Every line below between the one holding "NaCdP (F-43m) was" and the one holding "ordered Ga₀.₂₅Al₀.₇₅N (P-4m2, #115)", inclusive, should be copied exactly, and no other line.

◆ Data for review ◆
........

Calculated properties

Formula & Symmetry & Functional & Result \\
\hline
Ba3Pd4Zn4 & I-43m & MACE-MPA-0 (machine-learned potential) & shear modulus (Hill average) 17.48 GPa; Young's modulus (Hill average) 46.67 GPa; elastic constant C11 74.41 GPa; elastic constant C12 33.41 GPa; elastic constant C44 15.71 GPa; Poisson's ratio (Hill average) 0.335 \\
Ag2SiSSe2 & Cmc21 & PET-OMAD-S (machine-learned potential) & shear modulus (Hill average) 15.77 GPa; Young's modulus (Hill average) 43.10 GPa; highest zone-centre vibration of the computed cell 456.8 cm⁻¹; Poisson's ratio (Hill average) 0.366; longitudinal speed of sound in a polycrystal 3.742 km/s; transverse speed of sound in a polycrystal 1.718 km/s \\
Ni2AuInSb & P3m1 & MACE-MPA-0 (machine-learned potential) & shear modulus (Hill average) 38.73 GPa; Young's modulus (Hill average) 103.5 GPa; elastic constant C11 157.4 GPa; elastic constant C12 95.16 GPa; elastic constant C13 63.95 GPa; elastic constant C33 191.1 GPa \\
Hg3TeSe2 & Pm & Stillinger-Weber (force field) & shear modulus (Hill average) 16.80 GPa; Young's modulus (Hill average) 45.13 GPa; highest zone-centre vibration of the computed cell 209.8 cm⁻¹; energy of mixing from HgSe and HgTe in the R3m structure 8.672 meV/atom; Poisson's ratio (Hill average) 0.343; longitudinal speed of sound in a polycrystal 2.926 km/s \\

formula	space group	theory	calculated minimum vertical band gap [eV]	directional harmonic mean hole mass ⟨1/mh*⟩⁻¹ [m0]
Fr2K2OCl2	I4/mmm	HSE06	2.212	1.791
DFT results

Q: What does HSE give for CaRh3Ge2 (P6/mmm) (-3% uniaxial strain along [0001], other dimensions held)?
A: The computed band gap is 0.0 eV.

Q: What does optB88-vdW give for Zr3S2Se2Te2 (P3m1) (remark: doubtful: it includes the strain energy of another functional's geometry)?
A: The energy of formation is -1.2 eV per atom.

Task: estimate the r2SCAN+D3(BJ) result for C2H2N2S (Pnma) (at 4 GPa) (remark: doubtful: two programs disagree under rVV10).
Answer: lattice constant a 9.643 Å

Task: estimate the GGA-PBEsol result for Cu2CdTiSe4 (Amm2).
Answer: volume 23 Å³ per atom

Q: What does GGA-PBEsol give for TaNb3Mo3Al (R3) (+0.75% biaxial strain in the (11-20) plane)?
A: The volume is 17 Å³ per atom.

Task: estimate the MACE-MPA-0 (machine-learned potential) result for TaCo4Al3 (P4/mmm).
Answer: lowest optical phonon at the zone centre (negative if imaginary) 78.20 cm⁻¹

Q: What does r²SCAN give for InGaTa2O8 (Cm)?
A: The hole mass (harmonic mean over directions) is 2.893 m_e.

Task: estimate the GGA-PBEsol result for RbKNaSb (P-6m2).
Answer: volume 38 Å³ per atom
DFT results

crystal & symmetry & system & theory & remark & result \\
\hline
BiYTe3 & R3m & 2D sheet, 2-layer-thick film & GGA-PBE & - & theoretical lowest direct bandgap 0.145 eV \\
WTaC (11-20) surface & P3m1 & film thickness 4.6 Å & GGA-PBEsol & - & E_vac − EF 3.88 eV \\
Cd2SSe & P3m1 & - & PBEsol+D3(BJ) & doubtful: it includes the strain energy of another functional's geometry & formation energy -0.53 eV atom⁻¹ \\
LuN (001) surface & Fm-3m & film thickness 11.9 Å & RPBE & - & ionization potential 2.81 eV \\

DFT results

When orthorhombic HfNbSi4W2 (Pmm2, #25) is calculated with AM05 (remark: doubtful: it includes the strain energy of another functional's geometry), the E_form is -0.3 eV atom⁻¹.
When NiAs-type CrSb (P63/mmc) (+1.2% biaxial strain in the (10-10) plane) is calculated with DFT (PBEsol), the total magnetic moment per atom is 1.3 Bohr magnetons per atom.
We ran PBE0 on hexagonal CGe (P6_3/mmc, #194) (at 1 GPa) and found that its calculated electronic band gap is 1.6 eV.
We ran r2SCAN meta-GGA on tetragonal Mo3N4Ta3 (P4mm, #99) (remark: without LO-TO splitting) and found that its highest phonon wavenumber at q = 0 (without LO–TO splitting) is 613 1/cm.
When monoclinic Nb2O8TaV (P2/m, #10) (-0.5% biaxial strain in the (100) plane) is calculated with DFT (PBE), the a-axis lattice constant is 4.865 angstrom, the unit cell dimension c is 9.642 angstrom, the mass per unit volume is 6.477 g/cm³, the mean distance to the closest neighbouring atom is 1.973 angstrom and the lattice strain perpendicular to the (100) planes is 0.597 %.
We ran HSE06@PBE on orthorhombic ordered CsBaCl1.5Br1.5 (Pmm2, #25) and found that its calculated electronic band gap is 5.3 eV.
When AlN (+1.5% uniaxial strain along [11-20], other dimensions held) is calculated with DFT (PBEsol), the static εr is 9. When unstrained AlN (P63mc) is measured, the static permittivity is 8.9.
We ran r2SCAN meta-GGA on K2Co3Ge5O14 (P-1) and found that its total magnetic moment per atom is 0.4 Bohr magnetons per atom.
Within HSE06, ordered HgS₀.₂₅Se₀.₇₅ (Cm, #8) is found to have a volume per atom of 28.6 Å3/atom.

Measurements on SiC (R3m) find a volume of 10.36 Å³/atom (diffraction). Within LDA, SiC (silicon carbide) (Pnnm, #58) is found to have a volume per atom of 10.7 Å3/atom.

NaCdP (F-43m) was studied in r2SCAN, where its effective mass of electrons equals 0.05 m_0.

AlAs₃BiGa₃ (R3m, #160) was studied in PET-MAD-S 1.6 (machine-learned potential) (remark: without LO-TO splitting), where its ω_max(Γ) equals 332 cm^-1.

HgILaO₆ (P312, #149) was studied in r2SCAN+D3(BJ), where its effective mass of electrons equals 0.53 m_0.

Within r2SCAN, CdSnPAs (I212121) (+1% biaxial strain in the (100) plane) is found to have a volume per atom of 27.1 Å3/atom.

ordered Ga₀.₂₅Al₀.₇₅N (P-4m2, #115) (biaxially strained by -2.4% in the (001) plane) was studied in rSCAN, where its volume per atom equals 10.4 Å3/atom.

Within MACE-MPA-0 (machine-learned potential), Hf4TaW3Si4 (I-42m) (-0.75% biaxial strain in the (001) plane) is found to have a lowest optical phonon frequency at Γ (imaginary shown as negative) of -64.09 cm^-1.

TaW4 (R-3m) (+1% biaxial strain in the (11-20) plane) was studied in HSE06, where its near-Fermi-level density of states (DOS, window half-width ≈ 0.2 eV) equals 0.314 states/eV per atom, its strain energy E_s equals 4.462 meV/atom and its mean in-plane stress σ_∥ (positive = tensile) equals 4.614 GPa.

Pd₃SrZn₂ (P6/mmm, #191) was studied in PBEsol, where its compression modulus equals 108 GPa.

Ba2MgSe3 (Immm) was studied in PET-MAD-S 1.6 (machine-learned potential), where its lowest optical phonon frequency at Γ (imaginary shown as negative) equals -127.8 cm^-1.

Within MACE-MPA-0+D3(BJ) (machine-learned potential), CaBiAsO6 (P312) (+0.5% biaxial strain in the (11-20) plane) is found to have a strain energy E_s of 0.342 meV/atom and a mean in-plane stress σ_∥ (positive = tensile) of 0.820 GPa.

Within r2SCAN, Hf₂NbO₈Sn (Cmm2, #35) is found to have a near-Fermi-level density of states (DOS, window half-width ≈ 0.4 eV) of 0.246 states/eV per atom.

As measured, CuGaI4 (I-4) at ambient pressure has a volume of 35.91 Å³/atom (diffraction). CuGaI4 (I-4) (at 0.5 GPa) was studied in PBEsol+D3(BJ), where its volume per atom equals 31.4 Å3/atom.

Experiment gives Pb3O4 (P42/mbc) a band gap of 2.1 eV (n-type). Within r2SCANh, Pb3O4 (Pbam) (+3% uniaxial strain along [010]) is found to have a theoretical band gap of 1.88 eV.

In2AlBAs4 (Amm2) was studied in mBEEF, where its volume per atom equals 22.9 Å3/atom.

Formula  Space group  Method  Result
TlH2I3  C2/c  r²SCAN+rVV10  nearest neighbours (H–I) 1.74 Å; nearest neighbours (Tl–I) 3.43 Å
Zr$_{4}$Rh$_{7}$Ge$_{6}$  #229  r²SCAN  nearest neighbours (Rh–Ge) 2.53 Å; nearest neighbours (Zr–Rh) 2.88 Å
Simulation summary

Eu2Rh5B4 [#69] | PBE+U | maximum spin magnetic moment on a single atom 6.690 μB
Li4CoF7 [#216] | DFT-r2SCAN | maximum spin magnetic moment on a single atom 3.231 μB
CrNbO4 [I41md], on the lattice of VNbO4 | DFT-PBE | maximum spin magnetic moment on a single atom 2.741 μB
Li2FeCoO4 [#166] | DFT-HSE06 (remark: doubtful: the cells may be in different spin or electronic states, so their differences needn't come from the stated change) | maximum spin magnetic moment on a single atom 0.915 μB
LiCrS2 [#12], uniaxial strain ε = -0.5% along [001] | DFT-PBEsol | maximum spin magnetic moment on a single atom 2.656 μB | strain energy 0.142 meV/atom | axial stress under uniaxial loading (tensile positive) -0.490 GPa; vs observed: unstrained LiCrS2 (P-3m1): ordered moment 2.26 μB (for Cr, powder neutron diffraction)
Lu3Sb3V2O14 [#5] | PBE+U | maximum spin magnetic moment on a single atom 2.730 μB
Na2LuCoF7 [#74] | PBE+U | maximum spin magnetic moment on a single atom 2.780 μB
LiFeS2O8 [#12], (100) biaxial strain, ε = +1.5% | DFT-PBEsol | maximum spin magnetic moment on a single atom 3.784 μB | strain energy 1.343 meV/atom | mean biaxial stress (tension positive) 1.293 GPa; vs observed: unstrained LiFeS2O8 (P21/c): ordered moment 4.33 μB (for Fe, 1.85 K, neutron powder diffraction)
HgCoAs2O7 [#15] | DFT-r2SCAN | maximum spin magnetic moment on a single atom 2.690 μB
ordered Cs0.5K1.5VF6 [#115] | PBE+U | maximum spin magnetic moment on a single atom 0.980 μB
HfCr2N3 [#139] | DFT-PBEsol (remark: doubtful) | maximum spin magnetic moment on a single atom 2.553 μB
Sr3Fe2O5 [#71], (001) biaxial strain, ε = -1% | HSEsol | maximum spin magnetic moment on a single atom 3.336 μB; vs observed: unstrained Sr3Fe2O5 (Immm): ordered moment 2.76 μB (for Fe, 1.4 K, neutron powder diffraction)
huntite-type LaFe3B4O12, (0001) biaxial strain, ε = +0.75% | DFT-PBEsol (remark: not the ground state) | maximum spin magnetic moment on a single atom 4.057 μB | strain energy 1.123 meV/atom | mean biaxial stress (tension positive) 2.616 GPa
Y3PbVO8 [#63] | DFT-r2SCAN | maximum spin magnetic moment on a single atom 0.000 μB
SbVSe4, 2D sheet | DFT-HSE06 (remark: not the ground state) | maximum spin magnetic moment on a single atom 1.766 μB
NiPS3 [C2/m], +1.5% biaxial strain in the (001) plane, other dimensions held | rVV10 | maximum spin magnetic moment on a single atom 1.194 μB | strain energy 4.520 meV/atom | mean biaxial stress (tension positive) 2.474 GPa; vs observed: unstrained NiPS3 (monoclinic layered honeycomb, C2/m): ordered moment 1.05 μB (for Ni, quoted from earlier experiment)
manganese selenide [#36] | WC | maximum spin magnetic moment on a single atom 4.339 μB
NaCrSe2 [R-3m], +1.5% shear strain between [0001] and [1-100] | SCAN | maximum spin magnetic moment on a single atom 3.069 μB; vs observed: unstrained NaCrSe2 (R-3m): ordered moment 2.36 μB (for Cr, powder neutron diffraction)
Gd3CrSb5 [P63/mcm] | PBE+U | maximum spin magnetic moment on a single atom 6.910 μB
LiV4Cr3O12 [#1] | DFT-r2SCAN | maximum spin magnetic moment on a single atom 3.040 μB
MgMn2Te3 [#164], lattice parameters set to CdMn2Te3 values | DFT-PBE | maximum spin magnetic moment on a single atom 4.242 μB
Li3CuF6 [#148] | DFT-HSE06 | maximum spin magnetic moment on a single atom 1.200 μB
Ba2ZrMoO6 [#225] | PW91 (remark: doubtful) | maximum spin magnetic moment on a single atom 0.464 μB
NaLiV4O8 [P-1] | PBE+U | maximum spin magnetic moment on a single atom 1.880 μB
DFT results

Crystal	Symmetry	Method	Result
SrBi2Te4	R-3m	HSE	theoretical direct band gap 1.29 eV; theoretical band gap with SOC 0.34 eV; theoretical density 6.59 g/cm³; decomposition energy ΔEd (compound minus competing phases) 39 meV per atom
lithium nitridovanadate (Li7VN4)	#215	r²SCAN	theoretical direct band gap 2.94 eV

First-principles data

We ran r²SCAN+D3(BJ) on monoclinic S2Se2TiZr (space group P2/m, no. 10) (+1.5% (100) biaxial strain) and found that its volume is 22.9 Å³ per atom. When hexagonal BLi (space group P6_3/mmc, no. 194) is calculated with DFT-r2SCAN, the volume is 10.8 Å³ per atom. When monoclinic La5Nb2O12 (space group C2/m, no. 12) is calculated with DFT-PBEsol, the volume is 15.3 Å³ per atom. We ran DFT-HSE06 on rhombohedral BrCsF2 (space group R-3m, no. 166) and found that its volume is 32.2 Å³ per atom.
Simulation summary

We ran LDA on the (100) surface of Zr4Zn2S in C2/m (13.3 Å film) and found that its electronic DOS in a window of about ±0.2 eV centered on the Fermi energy is 1.182 states/eV per atom.
We ran PET-OMat-S (machine-learned potential) on Mg2ZnCdS3Se in P4/mmm and found that its average volume per atom is 19.3 Å³/atom.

Calculated properties

We ran PBEsol on Zr₃SSeTe₄ in P3m1, No. 156 (under biaxial strain of +1% in the (0001) plane) and found that its density of states within about 0.2 eV of the Fermi energy is 0.185 states/eV per atom.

Computed values

Formula, Symmetry, Functional, Remark, E_f [eV/atom]
Ti₆BSi₂, "P6̄2m, No. 189", BLYP, doubtful: it includes the strain energy of another functional's geometry, -0.55
AlB₄As₅, "R3m, No. 160", PBEsol+D4, -, 0.02
HfTa3CN3, P3m1, r2SCAN+SOC, -, -1.24
ZrPt₂S₄Se₂, "Cm, No. 8", rVV10, -, -0.78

Calculated properties

At the transition-state theory on rev-vdW-DF2//r2SCAN+rVV10 level, the reaction C3H9OSi* + H* → C3H10OSi at a full inhibitor layer of (diethylamino)trimethylsilane (bound by SiMe3(NEt2) + H* → SiC3H9* + C4H11N; 2.7 per nm²) on a-Al₂O₃ (7.2 OH/nm²) (1.11 nm² cell) (remark: r2SCAN+rVV10 missed its lab check on layers' densities and losses; one patch of a glass that a learned potential made; the slab has a lower form) shows an Arrhenius activation energy of the forward reaction at 250 °C of 0.28 eV, a log10(kf/s⁻¹) at 250 °C of 10.3, a log kb (base 10, backward reaction, s⁻¹) at 250 °C of 12.4, an Arrhenius activation energy for desorption of the gaseous product at 250 °C of 0.83 eV and a 250 °C desorption rate constant of the gaseous product, as log10(k/s⁻¹) of 10.7.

........

◆ Exercise output ◆
NaCdP (F-43m) was studied in r2SCAN, where its effective mass of electrons equals 0.05 m_0.

AlAs₃BiGa₃ (R3m, #160) was studied in PET-MAD-S 1.6 (machine-learned potential) (remark: without LO-TO splitting), where its ω_max(Γ) equals 332 cm^-1.

HgILaO₆ (P312, #149) was studied in r2SCAN+D3(BJ), where its effective mass of electrons equals 0.53 m_0.

Within r2SCAN, CdSnPAs (I212121) (+1% biaxial strain in the (100) plane) is found to have a volume per atom of 27.1 Å3/atom.

ordered Ga₀.₂₅Al₀.₇₅N (P-4m2, #115) (biaxially strained by -2.4% in the (001) plane) was studied in rSCAN, where its volume per atom equals 10.4 Å3/atom.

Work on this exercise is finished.